#### WHAT YOU ARE ASKED TO DO:
Your answer should be the complete data, copied exactly.

#### INPUT RECORDS:
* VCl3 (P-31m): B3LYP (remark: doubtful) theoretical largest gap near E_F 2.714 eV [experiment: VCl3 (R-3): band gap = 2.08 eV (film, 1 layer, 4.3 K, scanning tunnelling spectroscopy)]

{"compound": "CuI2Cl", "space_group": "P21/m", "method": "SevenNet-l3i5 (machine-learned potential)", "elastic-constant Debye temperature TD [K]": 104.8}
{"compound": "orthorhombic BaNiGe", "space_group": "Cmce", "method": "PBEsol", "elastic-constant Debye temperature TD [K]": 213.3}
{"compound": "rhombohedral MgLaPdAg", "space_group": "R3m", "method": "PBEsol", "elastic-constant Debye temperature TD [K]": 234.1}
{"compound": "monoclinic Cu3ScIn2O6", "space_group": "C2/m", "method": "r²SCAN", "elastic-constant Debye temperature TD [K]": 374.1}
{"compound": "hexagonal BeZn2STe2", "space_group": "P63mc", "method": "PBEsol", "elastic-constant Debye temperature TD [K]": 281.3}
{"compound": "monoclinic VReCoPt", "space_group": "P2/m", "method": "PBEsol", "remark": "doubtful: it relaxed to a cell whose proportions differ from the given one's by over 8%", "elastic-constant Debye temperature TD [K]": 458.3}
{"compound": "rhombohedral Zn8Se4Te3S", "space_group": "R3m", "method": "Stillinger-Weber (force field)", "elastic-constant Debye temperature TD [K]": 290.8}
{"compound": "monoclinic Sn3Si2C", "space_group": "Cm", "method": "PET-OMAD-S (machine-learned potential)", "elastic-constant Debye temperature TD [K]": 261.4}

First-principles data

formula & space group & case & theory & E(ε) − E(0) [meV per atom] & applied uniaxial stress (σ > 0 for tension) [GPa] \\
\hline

#### ANSWER TO THE EXERCISE:
* VCl3 (P-31m): B3LYP (remark: doubtful) theoretical largest gap near E_F 2.714 eV [experiment: VCl3 (R-3): band gap = 2.08 eV (film, 1 layer, 4.3 K, scanning tunnelling spectroscopy)]

{"compound": "CuI2Cl", "space_group": "P21/m", "method": "SevenNet-l3i5 (machine-learned potential)", "elastic-constant Debye temperature TD [K]": 104.8}
{"compound": "orthorhombic BaNiGe", "space_group": "Cmce", "method": "PBEsol", "elastic-constant Debye temperature TD [K]": 213.3}
{"compound": "rhombohedral MgLaPdAg", "space_group": "R3m", "method": "PBEsol", "elastic-constant Debye temperature TD [K]": 234.1}
{"compound": "monoclinic Cu3ScIn2O6", "space_group": "C2/m", "method": "r²SCAN", "elastic-constant Debye temperature TD [K]": 374.1}
{"compound": "hexagonal BeZn2STe2", "space_group": "P63mc", "method": "PBEsol", "elastic-constant Debye temperature TD [K]": 281.3}
{"compound": "monoclinic VReCoPt", "space_group": "P2/m", "method": "PBEsol", "remark": "doubtful: it relaxed to a cell whose proportions differ from the given one's by over 8%", "elastic-constant Debye temperature TD [K]": 458.3}
{"compound": "rhombohedral Zn8Se4Te3S", "space_group": "R3m", "method": "Stillinger-Weber (force field)", "elastic-constant Debye temperature TD [K]": 290.8}
{"compound": "monoclinic Sn3Si2C", "space_group": "Cm", "method": "PET-OMAD-S (machine-learned potential)", "elastic-constant Debye temperature TD [K]": 261.4}

First-principles data

formula & space group & case & theory & E(ε) − E(0) [meV per atom] & applied uniaxial stress (σ > 0 for tension) [GPa] \\
\hline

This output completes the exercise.